** WHAT IS BEING ASKED **
Please print the data shown below without any alteration.

** RAW DATA **
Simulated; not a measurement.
{"formula": "UO2", "space_group": "Fm-3m", "property": "the gap and the moments in HISS, a hybrid with two range separations", "method": {"name": "a middle-range hybrid, starting from the crystal as relaxed in r²SCAN+U (U = 1 eV on uranium)", "program": "dft", "run_in": "HISS", "in_general": "HISS has exact exchange only at middle range (Lucero et al., 2012). Spin–orbit coupling and zero-point motion are left out. Allowing for those, in our tests it usually beat HSE06 in main-group semiconductors above 1.5 eV (tetrahedral ones mostly within 0.3), copper and silver halides, and wide-gap ionic crystals, though there it stays too narrow. Narrower gaps were too wide, and transition-metal oxides' by up to 3 eV. The DFT code gives the levels and the moments, and our own scripts find the band edges among them.", "caveats": ["The authors of HISS fitted its three parameters partly to the band gaps of a small set of solids, and this crystal may have been among them."]}, "notes": ["The DFT code calculated the crystal as relaxed in r²SCAN+U, with no atom moved and in its magnetic order, in HISS, which has exact exchange only at middle range, on PBE: at most 36%, where two electrons are 0.8 Å apart, and none where they meet or are far apart."], "values": {"band_gap_by_HISS_in_eV": 3.92, "excess_of_the_least_direct_gap_over_the_band_gap_by_HISS_in_eV": 0.04}, "structure": {"cell": {"a": 5.486}, "sites": [["U", "4a", 0, 0, 0], ["O", "8c", 0.25, 0.25, 0.25]], "relaxed_in": "r²SCAN+U (U = 1 eV on uranium)", "starting_structure": "a measured one from the Crystallography Open Database"}, "notes_on_the_results": {"notes": ["Band gap (HISS): 3.92 eV, indirect. The least direct gap is 3.96 eV. That is in the zone of the magnetic cell, which is twice as large as the crystal's primitive cell and folds its bands. r²SCAN+U's own gap is 1.21 eV, and its least direct gap is 1.26 eV.", "Moments in HISS: U 1.73 (1.70 before) μB, with a net moment of 0.00 μB per formula unit."]}, "run_times": {"this_calculation": ["HISS single point with band energies, 2 runs (6 atoms, 100 k-points, bands at 5 k-points, spin-polarised): 1.8 to 1.9 min each on 16 vCPUs (AMD EPYC).", "PBEsol+U single point, 2 runs (6 atoms, 32 k-points, spin-polarised): 2 to 5 s each on 4 vCPUs (AMD EPYC).", "PBEsol+U search for the lowest filling of the orbitals (6 atoms, 32 k-points, spin-polarised, light settings): 10 s on 4 vCPUs (AMD EPYC).", "Together these used 61 vCPU-minutes."]}}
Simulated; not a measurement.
{"formula": "LiGaCr4Se8", "space_group": "F-43m", "property": "refractive index and optical absorption", "method": {"name": "r²SCAN by independent particles, moved to HSE06's gap, without excitons, local fields, phonons or spin–orbit coupling", "program": "dft", "known_error": "We have no test on magnets, and in our tests on 54 other crystals with direct gaps over 1.2 eV, it missed the refractive index measured below the gap by 3% on average."}, "notes": ["In a magnet one shift for all transitions is crude, and those within an ion's own shell, which colour many such crystals, are missing.", "HSE06 can open a false gap in a magnetic chalcogenide, pnictide or intermetallic compound of V, Cr, Fe, Co or Ni that is really a metal, or make a real gap far too wide: in one of our tests three times the measured one.", "The onsets share the error of HSE06's gap. In our tests on 44 magnetic insulators of 3d metals, HSE06 missed the measured gap, mostly an edge of absorption, by 0.7 eV on average, and was usually too wide.", "The remaining notes are on the crystal's structure and ground state.", "r²SCAN can choose the wrong magnetic order, or give one to a crystal that really has none."], "caution": "Some of these results are doubtful; see the notes after them.", "structure": {"cell": {"a": 10.572}, "sites": [["Li", "4a", 0, 0, 0], ["Ga", "4c", 0.25, 0.25, 0.25], ["Cr", "16e", 0.6295, 0.6295, 0.6295], ["Se", "16e", 0.3839, 0.3839, 0.3839], ["Se", "16e", 0.8646, 0.8646, 0.8646]], "relaxed_in": "r²SCAN", "starting_structure": "a calculated one, made by putting other elements into a structure from the Materials Project or the Crystallography Open Database and relaxing it with the learned potential PET-OMat"}, "values": {"refractive_index_at_long_wavelengths": 3.05, "electronic_permittivity": 9.31, "refractive_index_at_589_nm": 3.28, "abbe_number": null, "onset_of_direct_absorption_at_1_per_μm_eV": 1.54, "onset_above_band_gap_eV": 0.85, "onset_of_direct_absorption_at_10_per_μm_eV": 1.92, "direct_absorption_at_589_nm_per_μm": 17, "efficiency_of_an_ideal_solar_cell_0.5_μm_thick_by_direct_absorption_percent": 13.4}, "ground_state": {"method": "r²SCAN", "program": "dft", "energy_above_hull_meV_per_atom": 0, "magnetic_order": "ferromagnetic"}, "notes_on_the_results": {"notes": ["Every transition is moved up by 0.44 eV, which makes the least direct gap 0.88 eV, as in HSE06. The band gap in HSE06 is 0.69 eV, and without a phonon or the flip of a spin nothing is absorbed between the two.", "The transition across r²SCAN's least direct gap, at Γ, is weak: its Kane energy 2|p|²/m is 0.95 eV, as a mean over polarisations. That is summed over the 3 transitions within about 0.03 eV of the lowest. The first transition at that point whose mean Kane energy is 1 eV or more lies 0.93 eV higher.", "Direct absorption that is under 1 per μm, but can still matter in a thick piece, begins at the least direct gap of 0.88 eV.", "Up to 8 eV, the mean ε₂, smoothed by 0.1 eV, has peaks of 9.6 at 3.7 eV and 10 at 4.8 eV.", "Light of 589 nm lies above the direct gap, so the index there is the real part of a complex one, which we haven't tested and which can change fast with the wavelength. The index doesn't rise from 656 nm to 486, where it is 3.79 and 3.50, so it has no Abbe number.", "Sunlight (AM1.5G) offers 60.9 mA/cm² above the band gap of 0.69 eV, of which a film 500 nm thick on a mirror, with no reflection at its front, absorbs 36.4 by direct transitions. With only the radiative loss of a perfect absorber with that gap, a film's efficiency would be 13.4%.", "The remaining notes are on the crystal's structure and ground state.", "The gap depends on the magnetic order: on the k-points of the final runs in r²SCAN, an order with opposed spins at +2.0 meV per Cr has a gap about 0.6 eV wider than the given order's.", "Without a U, the gap in r²SCAN of a compound with moments on an open d shell can be several times too narrow."]}, "run_times": {"this_property": ["HSE06 single point with band energies, 2 runs (14 atoms, 3×3×3 k-mesh, bands at 3 k-points, spin-polarised): 37 to 43 s each on 16 vCPUs (AMD EPYC).", "PBEsol+U single point, 6 runs (14 atoms, 2×2×2 k-mesh, spin-polarised): 9 to 16 s each on 4 vCPUs (Intel Xeon), summing to 80 s.", "PBEsol+U search for the lowest filling of the orbitals (14 atoms, 2×2×2 k-mesh, spin-polarised, light settings): 11 s on 4 vCPUs (Intel Xeon).", "r²SCAN single point with independent-particle optics (14 atoms, 128 k-points, 183 bands, k·p interpolation between the k-points, spin-polarised): 2.2 min on 4 vCPUs (Intel Xeon).", "r²SCAN single point with independent-particle optics (14 atoms, 128 k-points, 1 k-point for the optics, 38 empty bands, spin-polarised): 1.7 min on 4 vCPUs (Intel Xeon).", "Together these used 43 vCPU-minutes."]}}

** THE COMPLETED TASK **
Simulated; not a measurement.
{"formula": "UO2", "space_group": "Fm-3m", "property": "the gap and the moments in HISS, a hybrid with two range separations", "method": {"name": "a middle-range hybrid, starting from the crystal as relaxed in r²SCAN+U (U = 1 eV on uranium)", "program": "dft", "run_in": "HISS", "in_general": "HISS has exact exchange only at middle range (Lucero et al., 2012). Spin–orbit coupling and zero-point motion are left out. Allowing for those, in our tests it usually beat HSE06 in main-group semiconductors above 1.5 eV (tetrahedral ones mostly within 0.3), copper and silver halides, and wide-gap ionic crystals, though there it stays too narrow. Narrower gaps were too wide, and transition-metal oxides' by up to 3 eV. The DFT code gives the levels and the moments, and our own scripts find the band edges among them.", "caveats": ["The authors of HISS fitted its three parameters partly to the band gaps of a small set of solids, and this crystal may have been among them."]}, "notes": ["The DFT code calculated the crystal as relaxed in r²SCAN+U, with no atom moved and in its magnetic order, in HISS, which has exact exchange only at middle range, on PBE: at most 36%, where two electrons are 0.8 Å apart, and none where they meet or are far apart."], "values": {"band_gap_by_HISS_in_eV": 3.92, "excess_of_the_least_direct_gap_over_the_band_gap_by_HISS_in_eV": 0.04}, "structure": {"cell": {"a": 5.486}, "sites": [["U", "4a", 0, 0, 0], ["O", "8c", 0.25, 0.25, 0.25]], "relaxed_in": "r²SCAN+U (U = 1 eV on uranium)", "starting_structure": "a measured one from the Crystallography Open Database"}, "notes_on_the_results": {"notes": ["Band gap (HISS): 3.92 eV, indirect. The least direct gap is 3.96 eV. That is in the zone of the magnetic cell, which is twice as large as the crystal's primitive cell and folds its bands. r²SCAN+U's own gap is 1.21 eV, and its least direct gap is 1.26 eV.", "Moments in HISS: U 1.73 (1.70 before) μB, with a net moment of 0.00 μB per formula unit."]}, "run_times": {"this_calculation": ["HISS single point with band energies, 2 runs (6 atoms, 100 k-points, bands at 5 k-points, spin-polarised): 1.8 to 1.9 min each on 16 vCPUs (AMD EPYC).", "PBEsol+U single point, 2 runs (6 atoms, 32 k-points, spin-polarised): 2 to 5 s each on 4 vCPUs (AMD EPYC).", "PBEsol+U search for the lowest filling of the orbitals (6 atoms, 32 k-points, spin-polarised, light settings): 10 s on 4 vCPUs (AMD EPYC).", "Together these used 61 vCPU-minutes."]}}
Simulated; not a measurement.
{"formula": "LiGaCr4Se8", "space_group": "F-43m", "property": "refractive index and optical absorption", "method": {"name": "r²SCAN by independent particles, moved to HSE06's gap, without excitons, local fields, phonons or spin–orbit coupling", "program": "dft", "known_error": "We have no test on magnets, and in our tests on 54 other crystals with direct gaps over 1.2 eV, it missed the refractive index measured below the gap by 3% on average."}, "notes": ["In a magnet one shift for all transitions is crude, and those within an ion's own shell, which colour many such crystals, are missing.", "HSE06 can open a false gap in a magnetic chalcogenide, pnictide or intermetallic compound of V, Cr, Fe, Co or Ni that is really a metal, or make a real gap far too wide: in one of our tests three times the measured one.", "The onsets share the error of HSE06's gap. In our tests on 44 magnetic insulators of 3d metals, HSE06 missed the measured gap, mostly an edge of absorption, by 0.7 eV on average, and was usually too wide.", "The remaining notes are on the crystal's structure and ground state.", "r²SCAN can choose the wrong magnetic order, or give one to a crystal that really has none."], "caution": "Some of these results are doubtful; see the notes after them.", "structure": {"cell": {"a": 10.572}, "sites": [["Li", "4a", 0, 0, 0], ["Ga", "4c", 0.25, 0.25, 0.25], ["Cr", "16e", 0.6295, 0.6295, 0.6295], ["Se", "16e", 0.3839, 0.3839, 0.3839], ["Se", "16e", 0.8646, 0.8646, 0.8646]], "relaxed_in": "r²SCAN", "starting_structure": "a calculated one, made by putting other elements into a structure from the Materials Project or the Crystallography Open Database and relaxing it with the learned potential PET-OMat"}, "values": {"refractive_index_at_long_wavelengths": 3.05, "electronic_permittivity": 9.31, "refractive_index_at_589_nm": 3.28, "abbe_number": null, "onset_of_direct_absorption_at_1_per_μm_eV": 1.54, "onset_above_band_gap_eV": 0.85, "onset_of_direct_absorption_at_10_per_μm_eV": 1.92, "direct_absorption_at_589_nm_per_μm": 17, "efficiency_of_an_ideal_solar_cell_0.5_μm_thick_by_direct_absorption_percent": 13.4}, "ground_state": {"method": "r²SCAN", "program": "dft", "energy_above_hull_meV_per_atom": 0, "magnetic_order": "ferromagnetic"}, "notes_on_the_results": {"notes": ["Every transition is moved up by 0.44 eV, which makes the least direct gap 0.88 eV, as in HSE06. The band gap in HSE06 is 0.69 eV, and without a phonon or the flip of a spin nothing is absorbed between the two.", "The transition across r²SCAN's least direct gap, at Γ, is weak: its Kane energy 2|p|²/m is 0.95 eV, as a mean over polarisations. That is summed over the 3 transitions within about 0.03 eV of the lowest. The first transition at that point whose mean Kane energy is 1 eV or more lies 0.93 eV higher.", "Direct absorption that is under 1 per μm, but can still matter in a thick piece, begins at the least direct gap of 0.88 eV.", "Up to 8 eV, the mean ε₂, smoothed by 0.1 eV, has peaks of 9.6 at 3.7 eV and 10 at 4.8 eV.", "Light of 589 nm lies above the direct gap, so the index there is the real part of a complex one, which we haven't tested and which can change fast with the wavelength. The index doesn't rise from 656 nm to 486, where it is 3.79 and 3.50, so it has no Abbe number.", "Sunlight (AM1.5G) offers 60.9 mA/cm² above the band gap of 0.69 eV, of which a film 500 nm thick on a mirror, with no reflection at its front, absorbs 36.4 by direct transitions. With only the radiative loss of a perfect absorber with that gap, a film's efficiency would be 13.4%.", "The remaining notes are on the crystal's structure and ground state.", "The gap depends on the magnetic order: on the k-points of the final runs in r²SCAN, an order with opposed spins at +2.0 meV per Cr has a gap about 0.6 eV wider than the given order's.", "Without a U, the gap in r²SCAN of a compound with moments on an open d shell can be several times too narrow."]}, "run_times": {"this_property": ["HSE06 single point with band energies, 2 runs (14 atoms, 3×3×3 k-mesh, bands at 3 k-points, spin-polarised): 37 to 43 s each on 16 vCPUs (AMD EPYC).", "PBEsol+U single point, 6 runs (14 atoms, 2×2×2 k-mesh, spin-polarised): 9 to 16 s each on 4 vCPUs (Intel Xeon), summing to 80 s.", "PBEsol+U search for the lowest filling of the orbitals (14 atoms, 2×2×2 k-mesh, spin-polarised, light settings): 11 s on 4 vCPUs (Intel Xeon).", "r²SCAN single point with independent-particle optics (14 atoms, 128 k-points, 183 bands, k·p interpolation between the k-points, spin-polarised): 2.2 min on 4 vCPUs (Intel Xeon).", "r²SCAN single point with independent-particle optics (14 atoms, 128 k-points, 1 k-point for the optics, 38 empty bands, spin-polarised): 1.7 min on 4 vCPUs (Intel Xeon).", "Together these used 43 vCPU-minutes."]}}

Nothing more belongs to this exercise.